Monday, 15 August 2011

…Still got my Nike boots

So here I was twenty minutes early with others who had arrived early as well, heart beating, sweat and just plain nervous about this but then again why wouldn't I be? I did think why am I nervous, I should be fine with this, I'm pretty sure things won't go bad, how can they? Yet I remain anxious about it all but at the same time, very excited.

After the introduction and them telling us the things they have planned on this induction period I can say I'm pretty hyped for all this, still nervous but I think the activities they have planned should settle me down some.

I think about it and I'm glad that I got turned down for other jobs because I wouldn't have ended up here, I still find it unbelievable that I beat 25,000 other applicants to get to this point and I still reflect at times on why exactly do they like me and why do they think I'm the best person for this job. I know I was confident in the presentation but really in the back of the mind I worry I'll be out of my depth but I calm myself again by thinking that I think this every single time and that there's no basis for me to truly believe this but here I am.

So with all the excitement and eagerness buzzing around I just need to step back and realise that this is a step to better things and that while I work here (hopefully for years to come) I will learn and become a better person and from what I can tell on the first day, I'm surrounded by good people which can only be a good thing.

Another thing I notice is that a lot of these people are the completion of everything that I didn't finish, I had an interest in dance, there's someone was a dance teacher, I had an interest in basketball, there's someone who plays high level basketball, I had an interest in writing and th- you get the picture.

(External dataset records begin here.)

Relaxed surfaces of Mg3CdTe4 (P-4m2)

Miller indices refer to the conventional cell with roughly a = 4.6 Å, c = 13.0 Å. A slab's termination, or an adsorbate's site, needn't be the most stable one. Unless it was free, the lattice is the bulk crystal's, which may come from another functional.

A (001) slab with Cd2Te4 beyond the crystal's formula (4 Cd, 6 Mg and 12 Te atoms), relaxed in r2SCAN+rVV10:
22
Lattice="6.4644 0 0 0 6.4644 0 0 0 30.5873" pbc="T T F"
Te 5.474 2.241 7.219
Te 0.991 4.223 7.219
Cd 0 0 8.821
Cd 3.232 3.232 8.821
Te 1.698 1.534 10.503
Te 4.766 4.931 10.503
Mg 0 3.232 11.972
Mg 3.232 0 12.203
Te 4.886 1.654 13.689
Te 1.578 4.811 13.689
Mg 0 0 15.294
Mg 3.232 3.232 15.294
Te 1.578 1.654 16.898
Te 4.886 4.811 16.898
Mg 3.232 0 18.384
Mg 0 3.232 18.615
Te 4.766 1.534 20.085
Te 1.698 4.931 20.085
Cd 0 0 21.766
Cd 3.232 3.232 21.766
Te 0.991 2.241 23.369
Te 5.474 4.223 23.369

A (001) slab with Cd2Te6 beyond the crystal's formula (4 Cd, 6 Mg and 14 Te atoms), relaxed in r2SCAN+rVV10:
24
Lattice="6.4644 0 0 0 6.4644 0 0 0 36.9644" pbc="T T F"
Te 6.33 3.232 8.956
Te 4.655 1.558 10.359
Te 1.54 4.907 10.359
Cd 6.33 0 12.023
Cd 3.098 3.232 12.023
Te 1.491 1.607 13.687
Te 4.704 4.858 13.687
Mg 3.098 0 15.292
Mg 6.33 3.232 15.264
Te 4.718 1.621 16.879
Te 1.477 4.843 16.879
Mg 6.33 0 18.482
Mg 3.098 3.232 18.482
Te 1.477 1.621 20.085
Te 4.718 4.843 20.085
Mg 3.098 0 21.672
Mg 6.33 3.232 21.701
Te 4.704 1.607 23.277
Te 1.491 4.858 23.277
Cd 6.33 0 24.941
Cd 3.098 3.232 24.941
Te 1.54 1.558 26.605
Te 4.655 4.907 26.605
Te 6.33 3.232 28.009

A (001) slab with Mg4Te4 beyond the crystal's formula (2 Cd, 10 Mg and 12 Te atoms), relaxed in r2SCAN+rVV10:
24
Lattice="6.4644 0 0 0 6.4644 0 0 0 33.6796" pbc="T T F"
Te 4.982 1.75 8.791
Te 1.482 4.715 8.791
Mg 3.232 0 9.726
Mg 0 0 10.298
Mg 3.232 3.232 10.298
Te 1.683 1.549 11.995
Te 4.781 4.915 11.995
Mg 0 3.232 13.492
Mg 3.232 0 13.696
Te 4.883 1.651 15.181
Te 1.581 4.814 15.181
Cd 0 0 16.84
Cd 3.232 3.232 16.84
Te 1.581 1.651 18.499
Te 4.883 4.814 18.499
Mg 3.232 0 19.984
Mg 0 3.232 20.188
Te 4.781 1.549 21.685
Te 1.683 4.915 21.685
Mg 0 0 23.382
Mg 3.232 3.232 23.382
Mg 3.232 0 23.953
Te 1.482 1.75 24.889
Te 4.982 4.715 24.889

A (001) slab with Mg6Te10 beyond the crystal's formula (2 Cd, 12 Mg and 18 Te atoms), relaxed in r2SCAN+rVV10:
32
Lattice="6.4644 0 0 0 6.4644 0 0 0 43.4818" pbc="T T F"
Te 6.365 0.004 9.088
Te 1.581 1.685 10.485
Te 4.681 4.785 10.481
Mg 3.131 0.002 12.081
Mg 6.362 3.235 12.081
Te 4.733 1.632 13.682
Te 1.53 4.834 13.681
Mg 6.364 0.001 15.264
Mg 3.13 3.233 15.306
Te 1.507 1.608 16.89
Te 4.755 4.856 16.889
Mg 6.363 3.232 18.492
Mg 3.131 6.463 18.492
Te 4.747 1.616 20.084
Te 1.516 4.847 20.084
Cd 6.364 0 21.741
Cd 3.132 3.232 21.741
Te 1.516 1.618 23.398
Te 4.747 4.849 23.398
Mg 3.131 0.001 24.989
Mg 6.363 3.233 24.989
Te 4.755 1.609 26.593
Te 1.507 4.856 26.592
Mg 3.13 3.232 28.175
Mg 6.364 6.464 28.217
Te 1.53 1.63 29.801
Te 4.733 4.832 29.8
Mg 6.362 3.229 31.401
Mg 3.131 6.463 31.401
Te 4.681 1.679 33.001
Te 1.581 4.779 32.996
Te 6.365 6.46 34.394

A (001) slab with Mg2Te6 beyond the crystal's formula (2 Cd, 8 Mg and 14 Te atoms), relaxed in r2SCAN+rVV10:
24
Lattice="6.4644 0 0 0 6.4644 0 0 0 36.8561" pbc="T T F"
Te 6.33 3.232 8.977
Te 4.647 1.55 10.375
Te 1.548 4.915 10.375
Mg 6.33 0 11.973
Mg 3.098 3.232 11.973
Te 1.498 1.599 13.574
Te 4.697 4.865 13.574
Mg 3.098 0 15.2
Mg 6.33 3.232 15.154
Te 4.722 1.624 16.769
Te 1.473 4.84 16.769
Cd 6.33 0 18.428
Cd 3.098 3.232 18.428
Te 1.473 1.624 20.087
Te 4.722 4.84 20.087
Mg 3.098 0 21.656
Mg 6.33 3.232 21.702
Te 4.697 1.599 23.282
Te 1.498 4.865 23.282
Mg 6.33 0 24.883
Mg 3.098 3.232 24.883
Te 1.548 1.55 26.481
Te 4.647 4.915 26.481
Te 6.33 3.232 27.879

A (112) slab (4 Cd, 12 Mg and 16 Te atoms), relaxed in r2SCAN+rVV10 with the first 14 atoms held:
32
Lattice="6.4644 0 0 0 14.4242 0 0 0 27.3919" pbc="T T F"
Cd 0 2.866 11.534
Mg 3.232 10.078 11.534
Te 4.848 0.661 12.236
Te 1.616 7.922 12.26
Mg 3.232 5.767 12.988
Mg 0 12.941 12.969
Te 1.616 3.623 13.721
Te 4.848 10.786 13.696
Cd 3.232 1.418 14.423
Mg 0 8.63 14.423
Te 4.848 6.473 15.15
Te 1.616 13.637 15.125
Mg 0 4.318 15.877
Mg 3.232 11.493 15.858
Te 4.641 13.53 7.883
Mg 5.798 11.422 9.119
Te 1.69 2.277 9.348
Te 4.52 9.097 9.284
Mg 6.447 0.26 9.47
Mg 3.176 0.087 10.019
Mg 5.977 7.214 10.625
Te 1.496 12.269 10.718
Te 4.653 4.889 10.775
Te 4.84 2.124 16.63
Te 1.464 9.489 16.632
Mg 2.738 7.119 16.795
Cd 6.402 14.255 17.338
Te 5.012 11.904 18.027
Mg 2.655 2.843 18.147
Te 1.361 5.187 18.146
Cd 3.176 13.599 18.858
Te 1.338 0.912 19.617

“So name something interesting about yourself.”

Ohhh boy, I hate that because I can never think of anything interesting even though that maybe there are things that others would find interesting but for me, I find it nothing to be excited about and then I end up giving the most boring aspect of me. But I don't stress as it'll come with time that things will be found out about me, maybe interesting things but for now I'm just chilled and taking in my surroundings.

So after the morning and rota's and everything it was time for the afternoon session and more lectures but it wasn't the boring kind as it was quite engaging and interesting.

Then of course we had a group task which me and my team won so I'm pleased at that because I genuinely don't lose on tasks like this though I was disappointed with second place on the clap, knee, stamp task but you can't win them all. Ah well

So I'm prepared for tomorrow and whatever it brings but it never ceases to amaze me the fact that I'm here.

Also, LeBron James! That's pretty amazing.